In the end of the musical excerpt, the best cumulative score within one beat period from the end is chosen, and then the entire beat sequence B₁ which caused the score is traced back using the stored predecessor beat indices. The best cumulative score can be chosen as the maximum value of the local maxima of the cumulative score values within one beat period from the end. If such a score is not found, then the best cumulative score is chosen as the latest local maxima exceeding a threshold. The threshold here is 0.5 times the median cumulative score value of the local maxima in the cumulative score.
It is noted that the beat sequence obtained in step 8.4 can be used to update the BPM_est. In some embodiments of the invention, the BPM_est is updated based on the median beat period calculated based on the beat times obtained from the dynamic programming beat tracking step.
The value of BPM_est generated in step 8.3 is a continuous real value between a minimum BPM and a maximum BPM, where the minimum BPM and maximum BPM correspond to the smallest and largest BPM value which may be output. In this stage, minimum and maximum values of BPM are limited by the smallest and largest BPM value present in the training data of the k-nearest neighbours -based tempo estimator.

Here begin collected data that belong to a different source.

First-principles data

At the HSE06 hybrid DFT level, trigonal Ba3CaSn2O8 in P-3m1 shows a calculated band gap of 4.59 eV.

According to r2SCAN meta-GGA, orthorhombic Ti6Nb3FeRu2 in Cmmm (-3% uniaxial strain parallel to [100]) has a calculated band gap of 0.00 eV.

At the GGA-PBEsol level, M'-YTaO4 (+1.2% shear, axes [010] and [001]) shows a mean electron effective mass of 1.63 m_e.

At the r2SCAN+D3(BJ) level, tetragonal KF5 in I41/amd shows a mean electron effective mass of 0.47 m_e.

According to HSE06 hybrid DFT, rhombohedral MgHgCd2Te4 in R3m (using the MgHgZn2Te4 cell parameters) has a mean distance to the nearest neighbour of 2.735 Å and a mean distance from the Cd site to its 4 nearest neighbours of 2.752 Å.

At the DSH level, orthorhombic SiSe2 in Ibam (at 6 GPa) shows an onset of strong absorption (10 per μm) of 3.871 eV, a reflectance at 589 nm of 20.69 %, a refractive index at 589 nm of 2.669, an extinction coefficient at 589 nm of 0.000, a refractive index at 193 nm of 3.177 and an extinction coefficient at 193 nm of 1.807.

According to revTPSS, cubic La2TiAlSe6 in Fm-3m has a density of states within about 0.2 eV of the Fermi level of 0.636 states/eV per atom.

At the HSE06 hybrid DFT level, tetragonal HfTa2Fe3 in P4/mmm shows a density of states within about 0.2 eV of the Fermi level of 0.413 states/eV per atom, a spin polarisation near the Fermi level of 46.33 % and a largest spin moment on one atom of 1.999 μB.

At the r2SCAN meta-GGA level, monoclinic Cs2KHS2O8 in C2/m shows a formation energy of -1.86 eV/atom.

According to vdW-DF-cx, trigonal NiTi in P-3 ((0001) in-plane biaxial strain of +2%) has a density of states within about 0.4 eV of the Fermi level of 1.266 states/eV per atom.

According to MACE-MPA-0 (machine-learned potential), monoclinic CsInAs in C2/m has a bulk modulus of 16 GPa.

At the GGA-PBEsol level, MnFe2PdNi2 in Pmmm (at 4.5 GPa) shows a volume of 11.4 Å³/atom.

DFT results

CdHfN₂ (space group I4₁/amd, #141) by PBEsol => electron band mass 0.21 mₑ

First-principles data

According to r2SCAN+rVV10, C$_{8}$H$_{14}$MgN$_{4}$O$_{8}$ (P2$_{1}$/c) has an average volume of magnesium atoms by Bader partitioning of 4.7 Å³, an average volume of carbon atoms by Bader partitioning of 7.8 Å³, an average volume of oxygen atoms by Bader partitioning of 16.9 Å³, an average volume of nitrogen atoms by Bader partitioning of 14.4 Å³ and an average volume of hydrogen atoms by Bader partitioning of 3.2 Å³.
At the r2SCAN+U+rVV10 level, CoBr$_{2}$·4H$_{2}$O (P2$_{1}$/c) shows an average volume of cobalt atoms by Bader partitioning of 9.9 Å³, an average volume of oxygen atoms by Bader partitioning of 16.7 Å³, an average volume of hydrogen atoms by Bader partitioning of 2.2 Å³ and an average volume of bromine atoms by Bader partitioning of 37.2 Å³.
At the DFT-r2SCAN level, Ce$_{4}$Pd$_{10}$In$_{21}$ (C2/m) shows an average volume of cerium atoms by Bader partitioning of 22.2 Å³, an average volume of palladium atoms by Bader partitioning of 21.5 Å³ and an average volume of indium atoms by Bader partitioning of 21.5 Å³.
At the r2SCAN+U level, Al$_{9}$CrO$_{12}$(BO$_{3}$)$_{2}$ (P1) shows an average volume of aluminum atoms by Bader partitioning of 3.4 Å³, an average volume of chromium atoms by Bader partitioning of 7.6 Å³, an average volume of boron atoms by Bader partitioning of 1.7 Å³ and an average volume of oxygen atoms by Bader partitioning of 15.6 Å³.
According to r2SCAN+rVV10, BaAlAs2 (Immm) has an average volume of barium atoms by Bader partitioning of 26.3 Å³, an average volume of aluminum atoms by Bader partitioning of 8.4 Å³ and an average volume of arsenic atoms by Bader partitioning of 35.9 Å³.
At the DFT-r2SCAN level, Pd$_{12}$In$_{3}$Bi (P4/mmm) shows an average volume of palladium atoms by Bader partitioning of 16.5 Å³, an average volume of indium atoms by Bader partitioning of 14.7 Å³ and an average volume of bismuth atoms by Bader partitioning of 18.3 Å³.
At the DFT-r2SCAN level, strontium hafnium sulfide (SrHfS$_{3}$) (C2/m) shows an average volume of strontium atoms by Bader partitioning of 18.4 Å³, an average volume of hafnium atoms by Bader partitioning of 12.5 Å³ and an average volume of sulfur atoms by Bader partitioning of 30.1 Å³.
According to DFT-r2SCAN, Zr4NiGe (I422) has an average volume of zirconium atoms by Bader partitioning of 18.6 Å³, an average volume of nickel atoms by Bader partitioning of 18.9 Å³ and an average volume of germanium atoms by Bader partitioning of 22.2 Å³.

BPM _est modification using Ceiling and Floor functions

Electronic music often uses an integer BPM setting. In appreciation of this understanding, in step 8.5 a ceiling and floor function is applied to BPM_est. As will be known, the ceiling and floor functions give the nearest integer up and down, or the smallest following and largest previous integer, respectively. The result of this stage 8.5 is therefore two sets of data, denoted as floor(BPM_est) and ceil(BPM_est).
The values of floor(BPM_est) and ceil(BPM_est) are used as the BPM value in the second processing path, in which beat tracking is performed on a bass accent signal, or an accent signal dominated by low frequency components, to be described next.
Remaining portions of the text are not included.